## Your objective
Going down the listing below, print exactly each line from the one with "Simulation summary" up to and including the one with "- BaAlSiH in", and skip the rest.

════════════════

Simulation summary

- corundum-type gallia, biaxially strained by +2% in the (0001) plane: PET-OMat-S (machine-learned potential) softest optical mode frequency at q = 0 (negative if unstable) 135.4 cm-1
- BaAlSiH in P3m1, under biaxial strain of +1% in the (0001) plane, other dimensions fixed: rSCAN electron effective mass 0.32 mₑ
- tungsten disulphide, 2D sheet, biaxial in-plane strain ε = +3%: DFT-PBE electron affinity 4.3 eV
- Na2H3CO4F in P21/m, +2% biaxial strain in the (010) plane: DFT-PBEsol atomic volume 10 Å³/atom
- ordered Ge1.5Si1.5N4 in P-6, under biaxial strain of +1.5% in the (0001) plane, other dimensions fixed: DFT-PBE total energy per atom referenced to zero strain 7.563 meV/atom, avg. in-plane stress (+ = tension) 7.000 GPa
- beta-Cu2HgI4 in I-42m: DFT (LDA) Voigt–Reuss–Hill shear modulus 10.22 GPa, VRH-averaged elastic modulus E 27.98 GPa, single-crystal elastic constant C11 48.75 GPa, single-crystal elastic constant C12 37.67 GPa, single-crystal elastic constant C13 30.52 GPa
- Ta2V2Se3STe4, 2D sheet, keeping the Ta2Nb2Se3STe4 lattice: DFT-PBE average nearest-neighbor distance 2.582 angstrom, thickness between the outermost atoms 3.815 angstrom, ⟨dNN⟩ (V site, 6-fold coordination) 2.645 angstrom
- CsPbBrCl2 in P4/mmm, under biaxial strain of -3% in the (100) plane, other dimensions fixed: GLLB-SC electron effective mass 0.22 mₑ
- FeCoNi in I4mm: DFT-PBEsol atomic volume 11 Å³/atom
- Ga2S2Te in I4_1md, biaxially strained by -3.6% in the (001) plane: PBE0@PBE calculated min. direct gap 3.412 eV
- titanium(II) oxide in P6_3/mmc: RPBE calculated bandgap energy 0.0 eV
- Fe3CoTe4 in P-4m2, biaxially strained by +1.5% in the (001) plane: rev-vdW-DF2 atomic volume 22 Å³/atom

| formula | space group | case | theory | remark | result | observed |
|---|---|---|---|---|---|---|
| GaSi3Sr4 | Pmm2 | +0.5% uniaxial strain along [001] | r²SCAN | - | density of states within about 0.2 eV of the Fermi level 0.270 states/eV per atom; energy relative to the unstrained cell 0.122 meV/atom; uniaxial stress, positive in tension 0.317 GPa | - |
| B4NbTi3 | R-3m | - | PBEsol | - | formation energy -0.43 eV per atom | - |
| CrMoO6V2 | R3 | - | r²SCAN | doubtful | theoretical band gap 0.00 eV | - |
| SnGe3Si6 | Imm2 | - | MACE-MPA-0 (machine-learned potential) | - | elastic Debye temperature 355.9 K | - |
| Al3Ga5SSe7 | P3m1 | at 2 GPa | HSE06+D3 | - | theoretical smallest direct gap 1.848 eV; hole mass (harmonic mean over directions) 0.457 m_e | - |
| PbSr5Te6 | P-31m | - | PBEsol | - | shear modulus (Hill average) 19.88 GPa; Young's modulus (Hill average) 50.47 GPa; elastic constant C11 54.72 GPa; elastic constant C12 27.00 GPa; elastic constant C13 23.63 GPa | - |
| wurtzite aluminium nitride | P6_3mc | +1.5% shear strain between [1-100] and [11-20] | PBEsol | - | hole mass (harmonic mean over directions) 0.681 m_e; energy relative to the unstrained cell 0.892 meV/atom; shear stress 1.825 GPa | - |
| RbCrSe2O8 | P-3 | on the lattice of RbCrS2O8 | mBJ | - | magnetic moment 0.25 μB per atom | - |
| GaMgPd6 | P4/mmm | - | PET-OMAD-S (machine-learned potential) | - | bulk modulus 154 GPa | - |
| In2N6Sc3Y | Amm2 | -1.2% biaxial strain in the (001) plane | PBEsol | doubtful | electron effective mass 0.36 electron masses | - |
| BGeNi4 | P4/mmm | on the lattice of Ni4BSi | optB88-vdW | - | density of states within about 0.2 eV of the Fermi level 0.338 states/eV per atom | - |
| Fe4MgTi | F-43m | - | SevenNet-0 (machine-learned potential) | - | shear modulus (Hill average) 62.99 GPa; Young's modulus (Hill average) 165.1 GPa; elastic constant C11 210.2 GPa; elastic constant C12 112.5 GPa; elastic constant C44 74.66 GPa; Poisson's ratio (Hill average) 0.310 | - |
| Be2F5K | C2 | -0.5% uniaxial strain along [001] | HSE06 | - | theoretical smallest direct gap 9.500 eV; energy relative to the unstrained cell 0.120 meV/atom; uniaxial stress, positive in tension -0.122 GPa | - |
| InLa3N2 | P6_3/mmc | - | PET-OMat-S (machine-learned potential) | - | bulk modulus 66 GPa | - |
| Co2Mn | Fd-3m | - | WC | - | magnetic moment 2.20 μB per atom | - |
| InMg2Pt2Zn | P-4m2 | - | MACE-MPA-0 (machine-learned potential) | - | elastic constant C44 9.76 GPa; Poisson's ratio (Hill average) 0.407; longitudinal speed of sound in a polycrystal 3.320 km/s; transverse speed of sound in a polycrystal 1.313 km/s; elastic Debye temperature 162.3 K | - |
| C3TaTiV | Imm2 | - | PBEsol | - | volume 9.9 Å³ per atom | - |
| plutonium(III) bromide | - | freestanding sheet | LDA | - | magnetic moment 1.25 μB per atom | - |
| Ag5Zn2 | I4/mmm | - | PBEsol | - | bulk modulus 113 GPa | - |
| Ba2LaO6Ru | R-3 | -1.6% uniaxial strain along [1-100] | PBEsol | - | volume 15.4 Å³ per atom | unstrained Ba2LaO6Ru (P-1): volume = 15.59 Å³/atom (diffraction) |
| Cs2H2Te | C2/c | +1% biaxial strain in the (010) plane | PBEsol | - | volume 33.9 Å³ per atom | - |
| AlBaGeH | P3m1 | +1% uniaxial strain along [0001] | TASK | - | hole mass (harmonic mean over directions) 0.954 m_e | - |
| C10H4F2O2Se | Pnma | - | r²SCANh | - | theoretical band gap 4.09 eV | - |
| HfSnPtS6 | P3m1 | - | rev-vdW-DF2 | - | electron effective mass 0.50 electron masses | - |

════════════════

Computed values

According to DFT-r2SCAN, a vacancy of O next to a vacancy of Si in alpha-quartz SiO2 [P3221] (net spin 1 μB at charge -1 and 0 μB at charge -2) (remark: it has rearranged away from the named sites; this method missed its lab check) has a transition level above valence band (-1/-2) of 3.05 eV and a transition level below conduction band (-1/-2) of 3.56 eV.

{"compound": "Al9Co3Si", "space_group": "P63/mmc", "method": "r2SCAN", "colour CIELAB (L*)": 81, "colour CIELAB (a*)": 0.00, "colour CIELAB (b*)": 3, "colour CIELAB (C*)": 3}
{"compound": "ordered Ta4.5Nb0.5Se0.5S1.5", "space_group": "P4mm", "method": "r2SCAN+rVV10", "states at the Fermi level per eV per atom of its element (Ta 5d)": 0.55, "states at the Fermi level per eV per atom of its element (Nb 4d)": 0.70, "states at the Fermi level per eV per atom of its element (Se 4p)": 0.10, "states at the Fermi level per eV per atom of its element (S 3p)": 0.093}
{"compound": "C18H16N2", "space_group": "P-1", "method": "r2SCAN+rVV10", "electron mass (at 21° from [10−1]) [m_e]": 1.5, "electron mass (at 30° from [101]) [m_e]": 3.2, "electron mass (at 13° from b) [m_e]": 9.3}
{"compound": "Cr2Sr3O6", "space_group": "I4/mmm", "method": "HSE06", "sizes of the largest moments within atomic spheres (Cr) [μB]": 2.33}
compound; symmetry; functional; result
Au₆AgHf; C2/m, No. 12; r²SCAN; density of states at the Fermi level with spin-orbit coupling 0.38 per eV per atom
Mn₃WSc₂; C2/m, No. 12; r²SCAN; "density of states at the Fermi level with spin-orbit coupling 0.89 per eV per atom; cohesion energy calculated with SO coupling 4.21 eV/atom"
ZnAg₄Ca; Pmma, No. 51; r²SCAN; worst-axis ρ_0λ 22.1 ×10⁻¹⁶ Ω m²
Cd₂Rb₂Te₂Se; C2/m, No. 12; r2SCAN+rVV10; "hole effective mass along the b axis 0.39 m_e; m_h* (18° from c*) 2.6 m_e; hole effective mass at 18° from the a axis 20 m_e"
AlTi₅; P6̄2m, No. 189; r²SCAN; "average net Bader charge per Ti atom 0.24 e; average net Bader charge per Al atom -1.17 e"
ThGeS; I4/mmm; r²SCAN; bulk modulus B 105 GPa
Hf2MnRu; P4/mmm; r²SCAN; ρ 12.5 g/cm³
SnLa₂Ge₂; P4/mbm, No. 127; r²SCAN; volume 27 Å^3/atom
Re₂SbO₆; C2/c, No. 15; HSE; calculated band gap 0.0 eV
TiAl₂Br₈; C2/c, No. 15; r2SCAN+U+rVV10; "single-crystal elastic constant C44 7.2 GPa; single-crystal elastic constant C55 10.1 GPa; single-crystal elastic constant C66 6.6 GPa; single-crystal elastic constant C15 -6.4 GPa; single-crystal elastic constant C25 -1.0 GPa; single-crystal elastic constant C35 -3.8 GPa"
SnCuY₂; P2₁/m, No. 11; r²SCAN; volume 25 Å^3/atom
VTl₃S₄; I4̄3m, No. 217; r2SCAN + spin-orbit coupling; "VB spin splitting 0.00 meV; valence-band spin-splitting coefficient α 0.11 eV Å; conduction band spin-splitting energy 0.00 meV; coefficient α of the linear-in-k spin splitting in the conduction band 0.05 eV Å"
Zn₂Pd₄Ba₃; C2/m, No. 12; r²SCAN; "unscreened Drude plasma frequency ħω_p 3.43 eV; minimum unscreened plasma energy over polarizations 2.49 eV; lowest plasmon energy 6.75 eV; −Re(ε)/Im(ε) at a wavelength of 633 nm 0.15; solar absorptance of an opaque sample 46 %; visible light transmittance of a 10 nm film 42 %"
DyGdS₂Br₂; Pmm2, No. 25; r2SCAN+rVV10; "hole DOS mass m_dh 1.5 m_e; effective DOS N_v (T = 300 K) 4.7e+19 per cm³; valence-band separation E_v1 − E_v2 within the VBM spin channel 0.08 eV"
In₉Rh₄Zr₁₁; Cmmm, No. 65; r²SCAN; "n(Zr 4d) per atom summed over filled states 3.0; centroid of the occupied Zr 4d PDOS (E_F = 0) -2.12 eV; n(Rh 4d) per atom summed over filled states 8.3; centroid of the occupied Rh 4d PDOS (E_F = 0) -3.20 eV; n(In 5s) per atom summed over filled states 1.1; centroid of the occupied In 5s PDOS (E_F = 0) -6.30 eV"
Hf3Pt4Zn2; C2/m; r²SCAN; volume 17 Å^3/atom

════════════════

## Task answer
Simulation summary

- corundum-type gallia, biaxially strained by +2% in the (0001) plane: PET-OMat-S (machine-learned potential) softest optical mode frequency at q = 0 (negative if unstable) 135.4 cm-1
- BaAlSiH in P3m1, under biaxial strain of +1% in the (0001) plane, other dimensions fixed: rSCAN electron effective mass 0.32 mₑ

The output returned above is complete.